I'm running Windows 7
c:\dev\palaso\DistFiles>chcp 65001
Active code page: 65001
c:\dev\palaso\DistFiles>exiftool -ver
8.96
c:\dev\palaso\DistFiles>exiftool -use mwg -codedCharacterSet=utf8 -charset exif=utf8 -charset iptc=utf8 -copyright="Copy
right ŋoŋ" "test.png"
1 image files updated
c:\dev\palaso\DistFiles>exiftool -copyright -charset exif=utf8 -charset iptc=utf8 "test.png"
Copyright : Copyright ?o?
c:\dev\palaso\DistFiles>
Notice than the engs (ŋ) come out as '?"s.
The console is using Lucinda console, so I don't think it's a font issue. I've tried -wmp, xmp fields etc, but never managed to round-trip utf8.
Thanks so much
jh
The problem is your console character encoding. Try adding -charset Latin when extracting, or change your console to UTF-8 (see FAQ 18 (https://exiftool.org/faq.html#Q18)).
Also, specifying -charset iptc=utf8 is not necessary. CodedCharacterSet takes priority if it exists.
- Phil
Phil, thanks for the help.
-charset Latin not only doesn't make sense to me (I'm trying to support all of Unicdoe), and it didn't help:
c:\dev\palaso\DistFiles>chcp 65001
Active code page: 65001
c:\dev\palaso\DistFiles>exiftool -ver
8.96
c:\dev\palaso\DistFiles>exiftool -use mwg -codedCharacterSet=utf8 -charset exif=utf8 -copyright="Copyright ŋoŋ" "test.pn
g"
1 image files updated
c:\dev\palaso\DistFiles>exiftool -charset Latin -copyright -charset exif=utf8 "test.png"
Copyright : Copyright ?o?
c:\dev\palaso\DistFiles>
As you can see from the first line, I begin by changing my console to 65001, as per the FAQ. So I'm still stuck. Could you post a similar example demonstrating it round-tripping? At least then I'd know for sure that the problem was my computer, and not my use of exiftool.
What I'm actually doing is open-source literacy software which is used with many scripts. The program uses exiftool to embed copyright/license on the illustrations to protect the indigenous artist's rights. So I need a solution that doesn't require, for example, permanently changing the user's default code page (I call exiftool from code).
thanks
jh
If you set your console to UTF-8, you shouldn't use -charset Latin.
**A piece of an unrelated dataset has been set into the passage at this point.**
Within GGA-PBEsol, ordered Hf0.75Zr0.25O2 in Amm2, No. 38 (-2.4% uniaxial strain along [010], other dimensions held) (remark: doubtful) is found to have a reciprocal of the direction-averaged inverse hole effective mass of 1.159 m_e.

But even if your console is UTF-8, it won't help if the console font doesn't contain the special characters. (What console font are you using?)
On my Mac here (with a UTF-8 console and a big font character set):
> exiftool -use mwg -codedCharacterSet=utf8 -charset exif=utf8 -copyright="Copyright ŋoŋ" "test.png"
1 image files updated
> exiftool -a -G1 -copyright "test.png"
[PNG] Copyright : Copyright ŋoŋ
[IFD0] Copyright : Copyright ŋoŋ
- Phil
Phil, thanks for checking on your mac.
I'm using Lucida Console, but it's not a font issue for me... the input text shows fine, so the font can't be the cause of the output showing as question marks.
Maybe chcp 65001 is quite enough? Maybe there is still some non-utf8 code page in the mix somewhere in the process? If any windows users are reading this and could try out the test, your results would be appreciated.
thanks
jh
As further datapoint, the latest exiftoolgui with the latest exiftool also cannot round-trip unicode. E.g, you can paste in "ᴓ", but once you click "Save", it reverts to '?'.
Interesting.. In GUI, I can put this character into Exif by using ExifTool direct, but not via Workspace (in both cases Utf-8 is used). However, I can't store this (3byte?) character into Xmp -neither with ETdirect nor via Workspace.
I'll play later with this...
Correction:
GUI stores "ᴓ" character correctly into all (Exif, Xmp and Iptc) metadata section if ExifTool direct is used. In Workspace however, this doesn't work. I couldn't figure out yet, what makes this difference in GUI.. Btw. in Workspace mode, ExifTool isn't called the same way as in ETdirect mode, but parameters should be the same -which obviously isn't the case. I'll try to solve that "mistery" as soon as possible.
Bogdan
I'm also having the problem that exiftool.exe write 3f instead of the data it's given (c2a9).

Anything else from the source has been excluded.